_Aim of the exercise_.
According to the text on DPU configuration, what is the name of the configuration file generated during the Vivado or Vitis flow? Please give only the file name.

_Extract provided_.
================================

DPU Configuration

Introduction

The DPU IP provides some user-configurable parameters to optimize resource usage and customize different features. Different configurations can be selected for DSP slices, LUT, block RAM, and UltraRAM usage based on the amount of available programmable logic resources. There are also options for additional functions, such as channel augmentation, average pooling, depthwise convolution, and softmax. Furthermore, there is an option to determine the number of DPU cores that will be instantiated in a single DPU IP.

The deep neural network features and the associated parameters supported by the DPU are shown in the following table.

A configuration file named arch.json is generated during the Vivado or Vitis flow. The arch.json file is used by the Vitis AI Compiler for model compilation. For more information of Vitis AI Compiler, see refer to the Vitis AI User Guide (UG1414).

================================

_Supplied data_.
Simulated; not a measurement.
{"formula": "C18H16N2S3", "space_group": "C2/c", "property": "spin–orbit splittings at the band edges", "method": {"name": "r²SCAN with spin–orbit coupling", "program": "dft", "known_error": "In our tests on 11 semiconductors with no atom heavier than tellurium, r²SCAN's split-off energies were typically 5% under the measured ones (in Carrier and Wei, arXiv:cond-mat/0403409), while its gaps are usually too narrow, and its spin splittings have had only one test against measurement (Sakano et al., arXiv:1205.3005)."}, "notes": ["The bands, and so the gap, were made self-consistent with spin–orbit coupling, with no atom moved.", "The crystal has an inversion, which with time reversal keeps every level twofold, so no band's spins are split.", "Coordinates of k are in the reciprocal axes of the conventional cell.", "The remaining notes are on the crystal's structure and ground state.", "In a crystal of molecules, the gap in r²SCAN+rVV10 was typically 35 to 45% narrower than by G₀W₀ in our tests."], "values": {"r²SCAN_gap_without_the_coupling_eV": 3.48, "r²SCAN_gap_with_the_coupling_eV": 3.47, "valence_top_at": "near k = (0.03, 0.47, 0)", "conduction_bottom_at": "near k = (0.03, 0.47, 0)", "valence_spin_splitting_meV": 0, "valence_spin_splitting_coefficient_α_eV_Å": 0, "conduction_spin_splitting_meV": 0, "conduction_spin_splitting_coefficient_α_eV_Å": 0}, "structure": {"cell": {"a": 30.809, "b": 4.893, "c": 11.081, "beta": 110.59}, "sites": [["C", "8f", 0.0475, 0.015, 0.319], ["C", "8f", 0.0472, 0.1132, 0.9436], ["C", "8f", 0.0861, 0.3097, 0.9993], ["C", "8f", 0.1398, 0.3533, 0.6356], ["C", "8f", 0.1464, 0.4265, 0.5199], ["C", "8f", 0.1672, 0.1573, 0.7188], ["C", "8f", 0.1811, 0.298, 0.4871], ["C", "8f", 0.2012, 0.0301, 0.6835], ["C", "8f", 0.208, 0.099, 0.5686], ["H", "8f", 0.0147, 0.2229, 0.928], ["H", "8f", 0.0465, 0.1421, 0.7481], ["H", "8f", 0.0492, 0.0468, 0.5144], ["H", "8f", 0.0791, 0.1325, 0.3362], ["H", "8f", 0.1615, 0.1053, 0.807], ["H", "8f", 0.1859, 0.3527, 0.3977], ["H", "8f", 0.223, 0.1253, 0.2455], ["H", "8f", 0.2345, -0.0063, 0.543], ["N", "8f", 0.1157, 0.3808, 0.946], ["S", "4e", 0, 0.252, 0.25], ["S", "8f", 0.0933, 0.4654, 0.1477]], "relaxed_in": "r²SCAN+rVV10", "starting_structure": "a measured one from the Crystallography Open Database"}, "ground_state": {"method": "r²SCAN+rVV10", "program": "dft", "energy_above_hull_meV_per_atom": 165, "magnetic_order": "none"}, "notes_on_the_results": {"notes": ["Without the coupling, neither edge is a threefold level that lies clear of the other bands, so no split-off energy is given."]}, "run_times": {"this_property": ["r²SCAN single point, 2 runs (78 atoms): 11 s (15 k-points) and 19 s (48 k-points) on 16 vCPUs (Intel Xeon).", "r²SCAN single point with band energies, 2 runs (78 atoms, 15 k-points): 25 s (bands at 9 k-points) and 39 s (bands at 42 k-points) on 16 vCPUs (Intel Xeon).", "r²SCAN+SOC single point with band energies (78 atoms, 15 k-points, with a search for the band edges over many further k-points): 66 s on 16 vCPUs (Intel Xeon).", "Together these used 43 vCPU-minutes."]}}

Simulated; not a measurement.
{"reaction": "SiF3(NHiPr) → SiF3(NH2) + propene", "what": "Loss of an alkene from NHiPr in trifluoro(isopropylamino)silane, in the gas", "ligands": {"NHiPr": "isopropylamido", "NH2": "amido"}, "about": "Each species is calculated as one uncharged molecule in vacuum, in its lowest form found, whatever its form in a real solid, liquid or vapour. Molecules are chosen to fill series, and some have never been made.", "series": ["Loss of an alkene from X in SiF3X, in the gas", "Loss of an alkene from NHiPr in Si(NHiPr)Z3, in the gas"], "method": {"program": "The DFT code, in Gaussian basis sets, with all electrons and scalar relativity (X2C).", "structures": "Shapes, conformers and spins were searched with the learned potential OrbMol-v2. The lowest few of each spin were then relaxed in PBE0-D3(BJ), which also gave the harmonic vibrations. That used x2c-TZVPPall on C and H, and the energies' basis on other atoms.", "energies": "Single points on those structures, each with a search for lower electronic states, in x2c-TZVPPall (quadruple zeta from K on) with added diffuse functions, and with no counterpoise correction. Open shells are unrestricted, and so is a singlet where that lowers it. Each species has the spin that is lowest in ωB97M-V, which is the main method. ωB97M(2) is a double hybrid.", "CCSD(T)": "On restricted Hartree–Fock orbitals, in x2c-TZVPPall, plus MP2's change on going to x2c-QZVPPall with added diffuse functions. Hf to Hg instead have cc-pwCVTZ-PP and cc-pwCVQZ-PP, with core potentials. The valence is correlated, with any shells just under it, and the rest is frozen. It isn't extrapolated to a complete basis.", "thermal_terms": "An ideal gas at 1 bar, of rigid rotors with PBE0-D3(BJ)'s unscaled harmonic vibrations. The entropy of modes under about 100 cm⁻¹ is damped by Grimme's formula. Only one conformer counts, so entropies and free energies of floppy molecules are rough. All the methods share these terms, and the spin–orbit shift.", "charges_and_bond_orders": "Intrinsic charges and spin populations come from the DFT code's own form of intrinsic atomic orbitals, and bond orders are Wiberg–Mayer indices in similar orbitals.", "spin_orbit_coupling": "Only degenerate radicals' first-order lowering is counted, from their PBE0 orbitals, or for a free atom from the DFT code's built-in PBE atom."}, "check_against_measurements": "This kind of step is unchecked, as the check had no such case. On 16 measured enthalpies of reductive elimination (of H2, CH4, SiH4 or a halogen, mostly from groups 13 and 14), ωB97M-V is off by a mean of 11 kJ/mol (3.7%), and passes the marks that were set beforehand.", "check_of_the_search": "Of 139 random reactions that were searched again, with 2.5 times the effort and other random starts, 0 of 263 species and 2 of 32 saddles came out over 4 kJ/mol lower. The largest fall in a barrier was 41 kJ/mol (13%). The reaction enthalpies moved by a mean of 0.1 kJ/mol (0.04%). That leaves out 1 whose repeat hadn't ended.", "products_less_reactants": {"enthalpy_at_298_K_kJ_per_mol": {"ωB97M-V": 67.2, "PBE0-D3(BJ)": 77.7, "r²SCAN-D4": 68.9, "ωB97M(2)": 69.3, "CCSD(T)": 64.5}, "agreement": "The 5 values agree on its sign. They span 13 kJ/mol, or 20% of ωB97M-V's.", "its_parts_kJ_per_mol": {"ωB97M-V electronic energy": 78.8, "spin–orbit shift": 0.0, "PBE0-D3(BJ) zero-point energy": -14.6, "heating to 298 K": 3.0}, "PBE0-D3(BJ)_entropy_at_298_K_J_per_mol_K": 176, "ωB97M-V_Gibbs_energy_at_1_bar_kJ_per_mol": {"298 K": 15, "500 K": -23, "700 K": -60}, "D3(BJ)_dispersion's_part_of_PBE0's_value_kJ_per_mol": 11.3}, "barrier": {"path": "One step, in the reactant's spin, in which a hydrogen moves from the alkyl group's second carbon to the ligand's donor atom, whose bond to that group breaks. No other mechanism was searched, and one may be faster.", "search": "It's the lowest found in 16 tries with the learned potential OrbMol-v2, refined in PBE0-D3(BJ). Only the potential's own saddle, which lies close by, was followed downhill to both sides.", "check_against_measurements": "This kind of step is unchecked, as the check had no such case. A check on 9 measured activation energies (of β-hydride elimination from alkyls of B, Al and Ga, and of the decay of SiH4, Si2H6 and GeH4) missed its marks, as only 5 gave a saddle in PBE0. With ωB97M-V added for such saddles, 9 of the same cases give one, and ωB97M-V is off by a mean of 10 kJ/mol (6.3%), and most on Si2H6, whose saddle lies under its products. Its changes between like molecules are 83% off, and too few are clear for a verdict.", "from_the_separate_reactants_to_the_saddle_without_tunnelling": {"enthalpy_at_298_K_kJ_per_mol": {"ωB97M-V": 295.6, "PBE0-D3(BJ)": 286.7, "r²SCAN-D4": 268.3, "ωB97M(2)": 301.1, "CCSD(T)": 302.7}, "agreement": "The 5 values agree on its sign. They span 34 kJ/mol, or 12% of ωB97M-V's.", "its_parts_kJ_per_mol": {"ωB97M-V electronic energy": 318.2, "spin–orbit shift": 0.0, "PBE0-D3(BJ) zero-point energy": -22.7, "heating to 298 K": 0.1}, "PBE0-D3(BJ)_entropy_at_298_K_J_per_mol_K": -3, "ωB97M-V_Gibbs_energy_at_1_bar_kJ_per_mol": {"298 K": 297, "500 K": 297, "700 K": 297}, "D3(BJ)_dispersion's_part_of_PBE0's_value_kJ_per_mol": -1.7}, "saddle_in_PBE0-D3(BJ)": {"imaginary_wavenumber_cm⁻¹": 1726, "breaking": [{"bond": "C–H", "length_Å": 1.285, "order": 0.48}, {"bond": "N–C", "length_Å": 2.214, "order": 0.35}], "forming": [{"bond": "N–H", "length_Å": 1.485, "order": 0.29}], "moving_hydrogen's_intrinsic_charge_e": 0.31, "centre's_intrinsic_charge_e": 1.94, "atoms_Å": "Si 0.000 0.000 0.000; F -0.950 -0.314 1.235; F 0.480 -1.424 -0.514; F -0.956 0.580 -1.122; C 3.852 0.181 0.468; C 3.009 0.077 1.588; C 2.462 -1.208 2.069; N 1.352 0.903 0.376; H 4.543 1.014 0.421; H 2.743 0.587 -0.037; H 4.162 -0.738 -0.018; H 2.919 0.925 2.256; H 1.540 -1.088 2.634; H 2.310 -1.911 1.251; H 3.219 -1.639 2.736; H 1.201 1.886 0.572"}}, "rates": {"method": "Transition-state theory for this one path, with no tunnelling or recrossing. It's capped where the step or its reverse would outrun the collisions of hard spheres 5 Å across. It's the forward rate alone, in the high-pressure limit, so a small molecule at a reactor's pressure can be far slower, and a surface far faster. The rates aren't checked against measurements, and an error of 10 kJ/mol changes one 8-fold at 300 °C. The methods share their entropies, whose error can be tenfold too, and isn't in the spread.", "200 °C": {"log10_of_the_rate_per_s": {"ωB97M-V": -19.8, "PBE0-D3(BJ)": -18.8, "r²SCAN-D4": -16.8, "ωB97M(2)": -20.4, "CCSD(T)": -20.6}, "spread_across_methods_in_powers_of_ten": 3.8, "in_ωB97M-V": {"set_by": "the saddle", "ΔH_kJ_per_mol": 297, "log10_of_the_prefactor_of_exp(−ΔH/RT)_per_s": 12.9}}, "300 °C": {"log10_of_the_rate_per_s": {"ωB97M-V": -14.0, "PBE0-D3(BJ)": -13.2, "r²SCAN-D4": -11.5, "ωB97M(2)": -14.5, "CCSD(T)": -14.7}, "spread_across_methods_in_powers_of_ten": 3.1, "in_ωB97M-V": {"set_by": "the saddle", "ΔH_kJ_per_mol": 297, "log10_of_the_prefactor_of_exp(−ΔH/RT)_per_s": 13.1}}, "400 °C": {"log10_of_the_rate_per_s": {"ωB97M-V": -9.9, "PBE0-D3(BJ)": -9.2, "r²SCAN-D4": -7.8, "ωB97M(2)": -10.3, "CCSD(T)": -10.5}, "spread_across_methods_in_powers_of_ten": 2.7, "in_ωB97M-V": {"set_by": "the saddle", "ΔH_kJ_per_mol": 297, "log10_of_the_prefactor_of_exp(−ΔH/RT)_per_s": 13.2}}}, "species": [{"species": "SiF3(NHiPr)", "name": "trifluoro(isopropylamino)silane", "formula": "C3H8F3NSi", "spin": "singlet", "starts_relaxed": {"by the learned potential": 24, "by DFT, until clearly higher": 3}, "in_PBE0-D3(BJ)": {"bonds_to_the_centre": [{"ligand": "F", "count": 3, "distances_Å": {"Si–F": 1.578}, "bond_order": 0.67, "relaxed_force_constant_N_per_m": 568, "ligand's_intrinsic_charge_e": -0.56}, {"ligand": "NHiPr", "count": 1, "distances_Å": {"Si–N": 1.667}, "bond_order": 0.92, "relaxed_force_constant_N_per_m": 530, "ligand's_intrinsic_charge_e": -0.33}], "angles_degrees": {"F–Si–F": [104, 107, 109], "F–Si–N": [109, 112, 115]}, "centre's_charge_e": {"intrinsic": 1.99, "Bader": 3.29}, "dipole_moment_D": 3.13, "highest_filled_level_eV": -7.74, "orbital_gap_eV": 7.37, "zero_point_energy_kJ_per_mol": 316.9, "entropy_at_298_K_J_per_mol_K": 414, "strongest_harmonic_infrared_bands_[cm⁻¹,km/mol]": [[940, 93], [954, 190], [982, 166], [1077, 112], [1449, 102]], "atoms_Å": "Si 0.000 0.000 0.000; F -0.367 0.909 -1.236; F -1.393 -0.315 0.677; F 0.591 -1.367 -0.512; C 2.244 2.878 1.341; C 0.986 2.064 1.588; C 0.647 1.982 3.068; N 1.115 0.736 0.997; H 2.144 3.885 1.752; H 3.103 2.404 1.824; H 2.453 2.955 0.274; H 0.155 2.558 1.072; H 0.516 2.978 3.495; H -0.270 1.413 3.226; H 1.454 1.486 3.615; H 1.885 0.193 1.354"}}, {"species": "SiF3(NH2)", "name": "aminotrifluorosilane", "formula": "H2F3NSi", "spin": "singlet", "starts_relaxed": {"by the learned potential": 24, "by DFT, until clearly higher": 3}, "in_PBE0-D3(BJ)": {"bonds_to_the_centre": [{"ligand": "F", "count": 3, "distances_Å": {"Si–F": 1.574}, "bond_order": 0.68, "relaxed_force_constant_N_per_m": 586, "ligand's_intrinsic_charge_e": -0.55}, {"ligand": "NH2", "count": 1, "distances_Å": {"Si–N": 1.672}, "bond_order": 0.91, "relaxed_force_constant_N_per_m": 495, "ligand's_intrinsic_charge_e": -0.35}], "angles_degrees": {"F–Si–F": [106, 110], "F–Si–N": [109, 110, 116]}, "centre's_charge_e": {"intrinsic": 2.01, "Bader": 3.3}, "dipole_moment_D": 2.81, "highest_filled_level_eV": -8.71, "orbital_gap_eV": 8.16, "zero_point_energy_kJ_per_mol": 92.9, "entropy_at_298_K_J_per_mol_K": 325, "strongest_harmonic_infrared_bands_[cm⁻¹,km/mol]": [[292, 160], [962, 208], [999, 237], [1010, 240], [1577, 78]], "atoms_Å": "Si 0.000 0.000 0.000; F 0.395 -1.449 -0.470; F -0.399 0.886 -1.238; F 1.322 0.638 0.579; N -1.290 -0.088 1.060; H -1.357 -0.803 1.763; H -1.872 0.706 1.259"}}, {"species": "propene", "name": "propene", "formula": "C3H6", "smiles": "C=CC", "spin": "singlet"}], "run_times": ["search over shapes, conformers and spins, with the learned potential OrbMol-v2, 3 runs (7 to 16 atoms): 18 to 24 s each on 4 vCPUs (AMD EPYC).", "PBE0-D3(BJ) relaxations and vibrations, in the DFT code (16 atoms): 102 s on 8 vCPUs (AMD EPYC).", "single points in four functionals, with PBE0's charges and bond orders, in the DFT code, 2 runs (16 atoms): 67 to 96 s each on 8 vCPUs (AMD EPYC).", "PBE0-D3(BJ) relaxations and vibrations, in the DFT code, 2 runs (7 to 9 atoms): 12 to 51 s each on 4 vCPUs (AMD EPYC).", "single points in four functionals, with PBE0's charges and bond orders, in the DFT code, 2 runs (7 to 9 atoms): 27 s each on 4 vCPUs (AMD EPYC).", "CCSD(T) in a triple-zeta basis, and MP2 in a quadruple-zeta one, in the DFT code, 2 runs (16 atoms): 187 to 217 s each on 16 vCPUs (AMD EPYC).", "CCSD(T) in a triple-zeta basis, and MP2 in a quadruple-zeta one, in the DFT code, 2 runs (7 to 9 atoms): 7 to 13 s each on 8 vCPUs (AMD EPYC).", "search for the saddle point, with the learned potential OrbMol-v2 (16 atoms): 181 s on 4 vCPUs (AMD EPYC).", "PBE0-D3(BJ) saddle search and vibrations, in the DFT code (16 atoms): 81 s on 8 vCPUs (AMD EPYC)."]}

================================

_Result of this exercise_.
arch.json